Work instruction
The answer consists solely of the listing's lines from the first through the line containing "Sc -9.838 -9.836 -9.844", each reproduced exactly.

Input material
------------------------
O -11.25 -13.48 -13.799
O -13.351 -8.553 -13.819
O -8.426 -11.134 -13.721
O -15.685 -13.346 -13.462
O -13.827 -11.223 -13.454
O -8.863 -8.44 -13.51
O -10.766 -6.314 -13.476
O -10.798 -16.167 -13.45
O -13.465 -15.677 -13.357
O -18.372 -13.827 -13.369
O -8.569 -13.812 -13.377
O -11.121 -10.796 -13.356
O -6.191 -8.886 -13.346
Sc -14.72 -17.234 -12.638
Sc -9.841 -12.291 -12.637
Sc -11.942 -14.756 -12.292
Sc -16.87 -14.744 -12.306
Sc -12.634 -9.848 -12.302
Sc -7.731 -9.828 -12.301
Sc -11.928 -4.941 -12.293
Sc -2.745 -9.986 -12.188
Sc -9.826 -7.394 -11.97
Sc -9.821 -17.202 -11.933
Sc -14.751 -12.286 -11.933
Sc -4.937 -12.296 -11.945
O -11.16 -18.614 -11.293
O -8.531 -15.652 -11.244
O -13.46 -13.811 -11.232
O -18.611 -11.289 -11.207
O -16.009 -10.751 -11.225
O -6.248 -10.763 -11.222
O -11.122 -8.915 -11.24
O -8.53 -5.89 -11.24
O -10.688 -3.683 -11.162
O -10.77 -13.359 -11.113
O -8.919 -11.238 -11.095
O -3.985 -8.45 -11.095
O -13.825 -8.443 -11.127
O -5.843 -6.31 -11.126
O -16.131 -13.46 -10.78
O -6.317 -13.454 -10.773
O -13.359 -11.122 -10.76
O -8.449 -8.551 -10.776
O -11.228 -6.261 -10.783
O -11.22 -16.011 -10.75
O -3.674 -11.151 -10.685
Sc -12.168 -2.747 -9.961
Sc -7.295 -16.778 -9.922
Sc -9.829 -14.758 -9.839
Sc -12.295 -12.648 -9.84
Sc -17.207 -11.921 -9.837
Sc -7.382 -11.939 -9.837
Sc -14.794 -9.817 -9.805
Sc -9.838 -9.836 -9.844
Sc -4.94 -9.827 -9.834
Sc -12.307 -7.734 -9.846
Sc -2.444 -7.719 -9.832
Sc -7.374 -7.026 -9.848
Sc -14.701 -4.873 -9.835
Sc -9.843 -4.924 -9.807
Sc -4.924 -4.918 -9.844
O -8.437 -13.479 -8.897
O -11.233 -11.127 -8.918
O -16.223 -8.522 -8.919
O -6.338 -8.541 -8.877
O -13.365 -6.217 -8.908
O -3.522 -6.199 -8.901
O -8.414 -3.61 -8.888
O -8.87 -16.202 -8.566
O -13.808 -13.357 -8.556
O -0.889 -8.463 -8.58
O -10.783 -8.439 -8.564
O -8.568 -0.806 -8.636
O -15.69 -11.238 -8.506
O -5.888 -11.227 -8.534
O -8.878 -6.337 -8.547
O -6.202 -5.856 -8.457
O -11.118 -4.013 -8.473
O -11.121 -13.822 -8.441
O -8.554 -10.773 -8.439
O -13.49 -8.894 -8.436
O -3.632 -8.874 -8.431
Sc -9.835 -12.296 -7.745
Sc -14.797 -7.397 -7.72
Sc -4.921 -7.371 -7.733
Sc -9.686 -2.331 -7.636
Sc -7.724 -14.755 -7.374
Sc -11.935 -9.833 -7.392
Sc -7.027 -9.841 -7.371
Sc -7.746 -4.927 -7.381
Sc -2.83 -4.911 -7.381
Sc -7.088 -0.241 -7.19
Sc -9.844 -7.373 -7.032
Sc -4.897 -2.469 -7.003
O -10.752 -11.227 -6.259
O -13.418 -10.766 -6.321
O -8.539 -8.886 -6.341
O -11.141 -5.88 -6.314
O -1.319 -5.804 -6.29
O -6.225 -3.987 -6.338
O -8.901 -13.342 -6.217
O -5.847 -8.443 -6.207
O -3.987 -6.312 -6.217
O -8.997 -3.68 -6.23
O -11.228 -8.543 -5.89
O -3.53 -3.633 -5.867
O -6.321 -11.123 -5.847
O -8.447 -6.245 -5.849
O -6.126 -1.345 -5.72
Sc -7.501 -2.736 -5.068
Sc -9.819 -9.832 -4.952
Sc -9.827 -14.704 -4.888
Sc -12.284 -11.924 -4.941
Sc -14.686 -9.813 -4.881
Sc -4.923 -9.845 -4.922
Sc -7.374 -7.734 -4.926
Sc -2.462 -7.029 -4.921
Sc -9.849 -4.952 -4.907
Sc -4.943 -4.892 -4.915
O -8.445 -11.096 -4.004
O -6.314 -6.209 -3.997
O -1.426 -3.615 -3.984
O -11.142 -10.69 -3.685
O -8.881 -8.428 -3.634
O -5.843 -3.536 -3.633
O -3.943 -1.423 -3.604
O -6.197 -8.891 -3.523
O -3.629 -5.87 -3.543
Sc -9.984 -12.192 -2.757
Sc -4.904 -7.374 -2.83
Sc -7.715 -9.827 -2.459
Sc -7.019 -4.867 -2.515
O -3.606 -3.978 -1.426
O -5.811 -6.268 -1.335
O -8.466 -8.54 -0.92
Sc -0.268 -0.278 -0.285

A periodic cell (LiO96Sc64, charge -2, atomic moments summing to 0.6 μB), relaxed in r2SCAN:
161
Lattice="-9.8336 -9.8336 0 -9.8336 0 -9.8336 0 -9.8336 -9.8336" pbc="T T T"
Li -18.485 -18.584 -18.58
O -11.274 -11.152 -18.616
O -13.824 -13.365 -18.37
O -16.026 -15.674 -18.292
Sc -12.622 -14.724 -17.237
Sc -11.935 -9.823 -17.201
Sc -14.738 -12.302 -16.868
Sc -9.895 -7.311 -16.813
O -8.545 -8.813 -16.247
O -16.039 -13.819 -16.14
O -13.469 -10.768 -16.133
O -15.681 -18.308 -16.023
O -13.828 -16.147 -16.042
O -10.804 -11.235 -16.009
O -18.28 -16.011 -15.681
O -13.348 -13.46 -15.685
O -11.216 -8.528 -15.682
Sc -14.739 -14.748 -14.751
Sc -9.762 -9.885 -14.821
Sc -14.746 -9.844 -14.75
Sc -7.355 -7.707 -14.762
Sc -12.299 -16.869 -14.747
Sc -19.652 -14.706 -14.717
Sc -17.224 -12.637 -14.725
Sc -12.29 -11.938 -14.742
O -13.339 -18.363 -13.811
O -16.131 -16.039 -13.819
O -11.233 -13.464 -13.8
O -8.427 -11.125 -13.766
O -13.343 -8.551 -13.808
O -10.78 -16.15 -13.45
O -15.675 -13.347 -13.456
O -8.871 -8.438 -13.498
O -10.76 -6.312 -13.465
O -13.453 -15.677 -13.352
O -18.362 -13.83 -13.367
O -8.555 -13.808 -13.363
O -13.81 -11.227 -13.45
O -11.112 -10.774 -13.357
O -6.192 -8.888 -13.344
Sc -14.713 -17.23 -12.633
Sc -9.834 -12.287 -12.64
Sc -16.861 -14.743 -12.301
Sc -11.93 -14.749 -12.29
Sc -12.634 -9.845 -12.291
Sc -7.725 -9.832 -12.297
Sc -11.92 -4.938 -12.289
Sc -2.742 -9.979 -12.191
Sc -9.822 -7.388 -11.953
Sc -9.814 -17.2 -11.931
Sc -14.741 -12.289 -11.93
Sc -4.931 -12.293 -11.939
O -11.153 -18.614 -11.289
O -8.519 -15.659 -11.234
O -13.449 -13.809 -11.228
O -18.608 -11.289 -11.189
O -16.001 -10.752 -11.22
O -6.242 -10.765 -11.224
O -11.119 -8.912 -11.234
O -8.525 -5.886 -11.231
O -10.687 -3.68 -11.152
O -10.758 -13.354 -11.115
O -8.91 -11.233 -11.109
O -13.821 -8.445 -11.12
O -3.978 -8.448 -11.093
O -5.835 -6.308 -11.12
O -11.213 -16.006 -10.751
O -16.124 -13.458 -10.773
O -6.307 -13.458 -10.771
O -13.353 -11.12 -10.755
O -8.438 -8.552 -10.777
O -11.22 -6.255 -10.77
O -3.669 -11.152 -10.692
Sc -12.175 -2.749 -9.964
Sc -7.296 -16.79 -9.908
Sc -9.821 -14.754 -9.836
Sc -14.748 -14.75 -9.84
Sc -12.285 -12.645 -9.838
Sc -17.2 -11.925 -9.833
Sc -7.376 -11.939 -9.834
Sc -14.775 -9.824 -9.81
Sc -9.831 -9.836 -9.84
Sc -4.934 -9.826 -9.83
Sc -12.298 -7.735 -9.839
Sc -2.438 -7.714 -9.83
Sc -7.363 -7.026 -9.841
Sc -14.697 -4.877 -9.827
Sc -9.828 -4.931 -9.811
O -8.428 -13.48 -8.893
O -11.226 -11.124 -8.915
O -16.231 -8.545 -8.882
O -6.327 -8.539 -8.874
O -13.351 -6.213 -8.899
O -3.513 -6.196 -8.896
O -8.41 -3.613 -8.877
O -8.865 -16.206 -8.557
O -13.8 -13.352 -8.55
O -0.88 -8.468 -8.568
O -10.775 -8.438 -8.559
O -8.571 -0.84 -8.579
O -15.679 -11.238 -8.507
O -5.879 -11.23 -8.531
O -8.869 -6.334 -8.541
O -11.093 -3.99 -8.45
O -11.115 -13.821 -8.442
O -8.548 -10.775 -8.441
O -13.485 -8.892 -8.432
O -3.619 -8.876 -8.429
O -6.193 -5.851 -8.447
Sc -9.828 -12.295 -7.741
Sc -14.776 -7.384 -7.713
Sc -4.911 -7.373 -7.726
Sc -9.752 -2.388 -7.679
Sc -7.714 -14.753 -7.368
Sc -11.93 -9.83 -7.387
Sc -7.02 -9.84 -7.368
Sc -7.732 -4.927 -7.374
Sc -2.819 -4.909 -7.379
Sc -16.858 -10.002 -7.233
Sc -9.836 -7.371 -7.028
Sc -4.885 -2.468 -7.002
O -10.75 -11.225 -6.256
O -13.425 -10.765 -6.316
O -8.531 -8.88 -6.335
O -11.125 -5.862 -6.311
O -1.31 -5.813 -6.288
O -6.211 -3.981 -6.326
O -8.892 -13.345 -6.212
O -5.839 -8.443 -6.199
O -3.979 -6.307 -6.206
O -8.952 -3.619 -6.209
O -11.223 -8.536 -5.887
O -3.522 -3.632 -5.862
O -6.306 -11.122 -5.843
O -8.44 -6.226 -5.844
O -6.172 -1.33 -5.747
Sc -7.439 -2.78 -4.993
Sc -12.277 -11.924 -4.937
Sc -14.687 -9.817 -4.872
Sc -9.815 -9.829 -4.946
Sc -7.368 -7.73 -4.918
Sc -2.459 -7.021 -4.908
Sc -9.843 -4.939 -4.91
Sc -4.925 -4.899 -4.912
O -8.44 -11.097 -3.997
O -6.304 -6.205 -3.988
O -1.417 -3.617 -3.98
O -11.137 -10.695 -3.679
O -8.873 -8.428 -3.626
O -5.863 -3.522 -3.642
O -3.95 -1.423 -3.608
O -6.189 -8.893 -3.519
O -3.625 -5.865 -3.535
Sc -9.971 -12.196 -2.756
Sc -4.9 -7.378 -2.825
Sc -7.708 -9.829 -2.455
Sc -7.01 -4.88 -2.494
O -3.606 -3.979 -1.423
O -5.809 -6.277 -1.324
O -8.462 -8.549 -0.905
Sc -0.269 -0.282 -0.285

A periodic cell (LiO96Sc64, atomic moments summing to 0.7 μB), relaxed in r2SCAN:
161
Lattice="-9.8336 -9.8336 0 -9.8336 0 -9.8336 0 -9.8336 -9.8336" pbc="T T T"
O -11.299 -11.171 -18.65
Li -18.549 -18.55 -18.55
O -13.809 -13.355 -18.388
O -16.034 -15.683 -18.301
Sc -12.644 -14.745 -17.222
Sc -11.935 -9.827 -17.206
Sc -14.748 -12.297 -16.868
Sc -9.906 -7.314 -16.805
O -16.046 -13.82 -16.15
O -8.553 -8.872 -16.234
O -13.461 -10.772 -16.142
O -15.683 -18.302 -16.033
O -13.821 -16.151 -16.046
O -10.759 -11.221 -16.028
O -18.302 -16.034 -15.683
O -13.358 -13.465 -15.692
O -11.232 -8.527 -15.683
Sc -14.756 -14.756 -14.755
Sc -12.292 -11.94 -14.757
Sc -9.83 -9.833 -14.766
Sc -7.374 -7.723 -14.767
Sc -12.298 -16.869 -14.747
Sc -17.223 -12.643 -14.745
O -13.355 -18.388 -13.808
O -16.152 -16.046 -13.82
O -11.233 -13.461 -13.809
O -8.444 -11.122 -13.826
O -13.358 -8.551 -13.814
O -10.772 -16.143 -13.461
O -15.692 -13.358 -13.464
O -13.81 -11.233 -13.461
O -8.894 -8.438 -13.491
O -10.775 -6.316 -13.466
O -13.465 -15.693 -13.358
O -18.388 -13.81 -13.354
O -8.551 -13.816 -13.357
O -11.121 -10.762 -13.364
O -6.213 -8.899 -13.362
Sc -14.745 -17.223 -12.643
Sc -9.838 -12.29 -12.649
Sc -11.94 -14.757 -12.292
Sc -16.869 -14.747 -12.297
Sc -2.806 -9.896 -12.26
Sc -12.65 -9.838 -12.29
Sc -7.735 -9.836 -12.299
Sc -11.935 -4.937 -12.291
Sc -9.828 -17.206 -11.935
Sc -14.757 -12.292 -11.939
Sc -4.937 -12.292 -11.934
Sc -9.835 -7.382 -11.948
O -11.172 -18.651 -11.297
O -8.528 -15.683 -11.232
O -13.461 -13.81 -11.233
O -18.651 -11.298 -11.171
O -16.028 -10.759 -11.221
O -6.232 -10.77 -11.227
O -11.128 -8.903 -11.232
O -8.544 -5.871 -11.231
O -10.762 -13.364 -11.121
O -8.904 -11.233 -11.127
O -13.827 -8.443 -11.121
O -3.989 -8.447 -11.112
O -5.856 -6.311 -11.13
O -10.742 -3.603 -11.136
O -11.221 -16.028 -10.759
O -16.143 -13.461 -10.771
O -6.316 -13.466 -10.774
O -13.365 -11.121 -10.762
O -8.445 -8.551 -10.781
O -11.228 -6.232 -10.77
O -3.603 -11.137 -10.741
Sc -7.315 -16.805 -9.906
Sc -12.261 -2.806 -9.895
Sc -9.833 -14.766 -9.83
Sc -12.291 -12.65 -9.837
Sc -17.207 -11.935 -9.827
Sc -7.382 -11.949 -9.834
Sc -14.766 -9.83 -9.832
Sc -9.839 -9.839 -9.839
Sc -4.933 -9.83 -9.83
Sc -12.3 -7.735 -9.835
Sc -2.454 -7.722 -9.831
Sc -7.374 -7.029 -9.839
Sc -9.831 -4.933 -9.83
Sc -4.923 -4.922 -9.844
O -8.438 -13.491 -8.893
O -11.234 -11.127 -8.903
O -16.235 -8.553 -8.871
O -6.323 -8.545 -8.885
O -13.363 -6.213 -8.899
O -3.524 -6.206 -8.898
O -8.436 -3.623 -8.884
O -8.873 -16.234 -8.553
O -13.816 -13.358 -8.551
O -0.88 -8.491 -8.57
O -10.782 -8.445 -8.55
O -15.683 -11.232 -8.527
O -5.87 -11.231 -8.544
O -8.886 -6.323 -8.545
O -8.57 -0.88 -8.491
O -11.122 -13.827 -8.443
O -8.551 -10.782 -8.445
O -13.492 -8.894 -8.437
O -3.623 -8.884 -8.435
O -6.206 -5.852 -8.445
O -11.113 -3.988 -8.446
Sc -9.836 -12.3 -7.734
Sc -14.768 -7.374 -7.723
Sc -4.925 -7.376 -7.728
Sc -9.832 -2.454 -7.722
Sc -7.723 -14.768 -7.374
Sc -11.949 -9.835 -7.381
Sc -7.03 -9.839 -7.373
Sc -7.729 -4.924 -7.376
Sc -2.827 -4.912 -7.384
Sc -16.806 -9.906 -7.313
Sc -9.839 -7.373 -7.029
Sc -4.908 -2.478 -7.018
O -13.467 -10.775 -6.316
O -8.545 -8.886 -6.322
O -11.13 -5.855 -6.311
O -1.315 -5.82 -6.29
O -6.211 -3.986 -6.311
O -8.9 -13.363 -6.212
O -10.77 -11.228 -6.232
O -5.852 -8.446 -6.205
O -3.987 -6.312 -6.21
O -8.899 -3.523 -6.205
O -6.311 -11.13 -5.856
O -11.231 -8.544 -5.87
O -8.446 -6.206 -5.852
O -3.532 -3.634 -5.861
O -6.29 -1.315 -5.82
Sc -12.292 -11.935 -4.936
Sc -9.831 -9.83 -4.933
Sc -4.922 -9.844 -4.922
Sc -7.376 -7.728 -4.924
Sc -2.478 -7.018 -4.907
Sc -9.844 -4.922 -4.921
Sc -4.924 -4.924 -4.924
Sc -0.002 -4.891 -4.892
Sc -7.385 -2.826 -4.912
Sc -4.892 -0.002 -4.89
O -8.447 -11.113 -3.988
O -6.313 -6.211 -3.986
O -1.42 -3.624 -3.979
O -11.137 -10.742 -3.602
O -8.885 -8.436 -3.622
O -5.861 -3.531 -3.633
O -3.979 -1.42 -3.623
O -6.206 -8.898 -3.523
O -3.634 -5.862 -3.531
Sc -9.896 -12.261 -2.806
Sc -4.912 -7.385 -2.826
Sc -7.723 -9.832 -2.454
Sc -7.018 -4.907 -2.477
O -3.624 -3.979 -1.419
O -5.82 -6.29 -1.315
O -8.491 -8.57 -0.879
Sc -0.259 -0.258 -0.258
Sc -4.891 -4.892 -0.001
------------------------
Your response
O -11.25 -13.48 -13.799
O -13.351 -8.553 -13.819
O -8.426 -11.134 -13.721
O -15.685 -13.346 -13.462
O -13.827 -11.223 -13.454
O -8.863 -8.44 -13.51
O -10.766 -6.314 -13.476
O -10.798 -16.167 -13.45
O -13.465 -15.677 -13.357
O -18.372 -13.827 -13.369
O -8.569 -13.812 -13.377
O -11.121 -10.796 -13.356
O -6.191 -8.886 -13.346
Sc -14.72 -17.234 -12.638
Sc -9.841 -12.291 -12.637
Sc -11.942 -14.756 -12.292
Sc -16.87 -14.744 -12.306
Sc -12.634 -9.848 -12.302
Sc -7.731 -9.828 -12.301
Sc -11.928 -4.941 -12.293
Sc -2.745 -9.986 -12.188
Sc -9.826 -7.394 -11.97
Sc -9.821 -17.202 -11.933
Sc -14.751 -12.286 -11.933
Sc -4.937 -12.296 -11.945
O -11.16 -18.614 -11.293
O -8.531 -15.652 -11.244
O -13.46 -13.811 -11.232
O -18.611 -11.289 -11.207
O -16.009 -10.751 -11.225
O -6.248 -10.763 -11.222
O -11.122 -8.915 -11.24
O -8.53 -5.89 -11.24
O -10.688 -3.683 -11.162
O -10.77 -13.359 -11.113
O -8.919 -11.238 -11.095
O -3.985 -8.45 -11.095
O -13.825 -8.443 -11.127
O -5.843 -6.31 -11.126
O -16.131 -13.46 -10.78
O -6.317 -13.454 -10.773
O -13.359 -11.122 -10.76
O -8.449 -8.551 -10.776
O -11.228 -6.261 -10.783
O -11.22 -16.011 -10.75
O -3.674 -11.151 -10.685
Sc -12.168 -2.747 -9.961
Sc -7.295 -16.778 -9.922
Sc -9.829 -14.758 -9.839
Sc -12.295 -12.648 -9.84
Sc -17.207 -11.921 -9.837
Sc -7.382 -11.939 -9.837
Sc -14.794 -9.817 -9.805
Sc -9.838 -9.836 -9.844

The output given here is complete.